NFL Salary cap realities involve tough choices. So it was that Steelers Nation says goodbye to an old friend in the form of Larry Foote, as the Steelers cut the veteran in a cost-saving move.
As everyone expected, the Steelers also waived veteran corner Levi Brown, the tackle acquired in a trade with Arizona who never played a down.
Brown wasn’t the only “Brown” to find his name on the wavier wire, as the Steelers also cut Curtis Brown. The Steelers had drafted Brown in 3rd round of the 2011 NFL Draft one round ahead of current starter Cortez Allen, as rookies both men showed promise both on special teams and in spot duty.
By opening day 2011, Cortez Allen had over taken Brown. Brown started in the Steelers shocking upset suffered at the hands of the Chargers, and looked lost. He saw his playing time reduced following that, and 2013 was marred by injuries.
Steelers Give Foote the Boot
The move to cut Larry Foote amounted to a mild surprise, as the veteran’s name was not mentioned often as a potential cut. Likewise, Foote’s salary of 1.5 million was modest.
- But Foote will be 34 by opening day and is coming off an injury.
And its safe to say that this decision is as much about what the Steelers current roster at inside linebacker can offer. Vince Williams struggled mightly at times in 2013 and it is he, and not Steve McLendon, who is more likely the culprit in the decline of the Steelers defense.
But Willams made strides as the year progressed. The Steelers also have Sean Spence, who is an unknown but offers potential if Kevin Colbert’s assessments are to be trusted. Finally there is Terence Garvin, an undrafted Steelers rookie free agent, who was also working his way into the line up by year’s end.
Foote however, will be missed. Draft in 2002, Foote became a fixture in the Steelers defense from 2004 to Super Bowl XLIII in 2008. The emergence of Lawrence Timmons led Foote to seek his release, and he spent 2009 with the Detroit Lions.
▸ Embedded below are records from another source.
Simulation summary

When TbInO3 (P63cm) (at 300 K) is calculated with r2SCAN meta-GGA, the frequency below which heat is carried in 100 nm grains (50%) is 71 cm-1 and the frequency below which heat is carried in 100 nm grains (90%) is 150 cm-1.

We ran r2SCAN with spin–orbit coupling on holes in CdI2-type MgI2 (P-3m1) and found that its highest power factor over relaxation time (300 K) is 9.1 ×10¹⁰ W/(m K² s), its highest power factor over relaxation time (600 K) is 24 ×10¹⁰ W/(m K² s) and its highest power factor over relaxation time (900 K) is 38 ×10¹⁰ W/(m K² s).

We ran HSE06 with spin–orbit coupling on p-type carriers in AgCuSe4SnZn (I-4) and found that its Seebeck coefficient at 900 K (doping 1e+18 per cm³) is 396 μV/K, its Seebeck coefficient at 900 K (doping 1e+19 per cm³) is 486 μV/K, its Seebeck coefficient at 900 K (doping 1e+20 per cm³) is 300 μV/K and its Seebeck coefficient at 900 K (doping 1e+21 per cm³) is 140 μV/K.

When As2BaSi2 (P4_2mc) (at a temperature of 300 K) is calculated with r2SCAN+rVV10, the lattice thermal conductivity is 2.7 W/(m K), the isotopically pure lattice thermal conductivity is 2.7 W/(m K), the lattice thermal conductivity in 100 nm grains is 1.4 W/(m K), the lattice thermal diffusivity is 1.8 mm²/s, the isochoric heat capacity is 1.50 MJ/(m³ K) and the heat capacity weighted anharmonic linewidth percent of frequency is 1.1.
Computed values

RPA@PBEsol gives WTi2C3 in Amm2 (remark: doubtful: it includes the strain energy of another functional's geometry) an E_form of -0.13 eV atom⁻¹.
Computed values

monoclinic ZrVC₂ (C2/m) / r²SCAN+rVV10 / electronic density of states near the Fermi level (within about 0.2 eV) 0.434 states/eV per atom
tetragonal IrCoAl₂ (P4/mmm) / r2SCAN / electronic density of states near the Fermi level (within about 0.2 eV) 0.213 states/eV per atom / average Fermi velocity 6.287 10⁵ m/s / spin polarization near the Fermi level 42.39 % / highest spin magnetic moment among all atomic sites 0.615 Bohr magnetons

Computed values

TiO2-II in Pbcn; G0W0 with the Bethe-Salpeter equation (from r²SCAN); lowest direct exciton energy (G0W0+BSE): 3.85 eV; calculated binding energy of the exciton associated with the optical gap: 0.45 eV
silver technetium chloride AgTcCl6 in Pc; r²SCAN+rVV10; formation energy from the elements: -0.86 eV/atom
Simulation summary

compound & space group & system & functional & remark & result \\
\hline
A15 PtMo₃ & Pm3̄n & Ir_Pt defect, 25% Ir doping & PBEsol+DMFT & - & largest paramagnetic-state d-shell local moment at long times 0.135 μB; maximum short-time (τ = 0) d-shell moment 1.777 μB \\
Ni₂PtCo & I4̄m2 & (100) surface plane, thickness t = 7.2 Å & PBEsol+DMFT & - & largest paramagnetic-state d-shell local moment at long times 1.776 μB; maximum short-time (τ = 0) d-shell moment 1.949 μB; quasiparticle mass enhancement 1/Z 3.799 \\
Ni₄CrZr & F4̄3m & Ta_Zr defect, 1 of 4 replaced & PBEsol+DMFT & not the ground state & largest paramagnetic-state d-shell local moment at long times 4.007 μB; maximum short-time (τ = 0) d-shell moment 4.145 μB \\
W₃V₂N₅ & Cm & - & PBEsol+DMFT & - & largest paramagnetic-state d-shell local moment at long times 0.220 μB; maximum short-time (τ = 0) d-shell moment 1.722 μB \\
CoSe₂ & C2/m & (100) surface plane, thickness t = 8.8 Å & PBEsol+DMFT & - & largest paramagnetic-state d-shell local moment at long times 0.437 μB; maximum short-time (τ = 0) d-shell moment 1.440 μB; quasiparticle mass enhancement 1/Z 1.735 \\
Mn₆YGe₆ & P6/mmm & As_Ge defect (site 2 of 3), 16.7% As doping & PBEsol+DMFT & - & largest paramagnetic-state d-shell local moment at long times 2.016 μB; maximum short-time (τ = 0) d-shell moment 2.690 μB \\
hexagonal FeGe & P6/mmm & - & PBEsol+DMFT & - & largest paramagnetic-state d-shell local moment at long times 1.019 μB; maximum short-time (τ = 0) d-shell moment 1.919 μB \\
Mo₄W₃Ta₂ & P3̄m1 & - & PBEsol+DMFT & - & largest paramagnetic-state d-shell local moment at long times 0.042 μB; maximum short-time (τ = 0) d-shell moment 1.715 μB \\
CoIr₅Mg₂B₂ & P4/mbm & V_Co× defect, periodic cell with 40 atoms & PBEsol+DMFT & - & largest paramagnetic-state d-shell local moment at long times 1.845 μB; maximum short-time (τ = 0) d-shell moment 2.088 μB \\
Sn₈Nb₄S₁₂Se₁₁Cl & P3m1 & - & PBEsol+DMFT & - & largest paramagnetic-state d-shell local moment at long times 0.368 μB; maximum short-time (τ = 0) d-shell moment 1.703 μB \\
Co₄Ir₂Fe & Amm2 & - & PBEsol+DMFT & - & largest paramagnetic-state d-shell local moment at long times 2.203 μB; maximum short-time (τ = 0) d-shell moment 2.606 μB \\
RuY₃Ba & P6₃/mmc & V_Ru× defect, periodic cell with 30 atoms & PBEsol+DMFT & - & largest paramagnetic-state d-shell local moment at long times 0.042 μB; maximum short-time (τ = 0) d-shell moment 1.444 μB \\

Simulation summary

HSE run on Ba4Ta2O9 (P63/m) finished: calculated Eg = 5.59 eV
r²SCAN run on SnGe4O9 (C2) finished: calculated Eg = 3.84 eV
the study of a defect (r2SCAN, against HSE06's band edges, with one trapped carrier's self-interaction removed) run on monoclinic O24 Ti7 Zr5 (Pc), B interstitial defect finished: defect formation energy E_f (EF at midgap, most favorable chemical potentials) = -2.39 eV, midgap interstitial formation energy E_form relative to the elemental phase = -2.99 eV
r²SCAN run on orthorhombic Ca1 Ni4 Si1 (Cmmm) finished: modulus of rigidity (G) = 72 GPa, Young's modulus (Y) = 186 GPa
HSE run on hexagonal Ba3 O26 Si4 Ta6 (P-62m) finished: calculated Eg = 4.64 eV
GGA-PBEsol run on orthorhombic Cu4 Ge4 Nd3 (Immm), (114) face finished: vacuum work function = 3.77 eV
r²SCAN run on tetragonal C1 Hf24 O64 Si7 (P-42m) finished: density = 9.12 g/cc, energy above the convex hull of competing phases = 79 meV per atom, cohesive energy = 7.42 eV/atom
r²SCAN run on tetragonal Mo1 W2 (I4/mmm) finished: net magnetization = 0.00 μB/atom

A year later however he was back in Pittsburgh, where he served as a back up in 2010 and 2011 before returning to the starting line up in 2012 following James Farrior’s departure.
Foote’s release may have been necessary. But while never a star, he was always a solid player, and both an on the field and off the field leader. It’s sad to see him go.
Steel Curtain Rising joins the rest of Steelers Nation in wish Larry Foote success as he begins “Life’s Work.”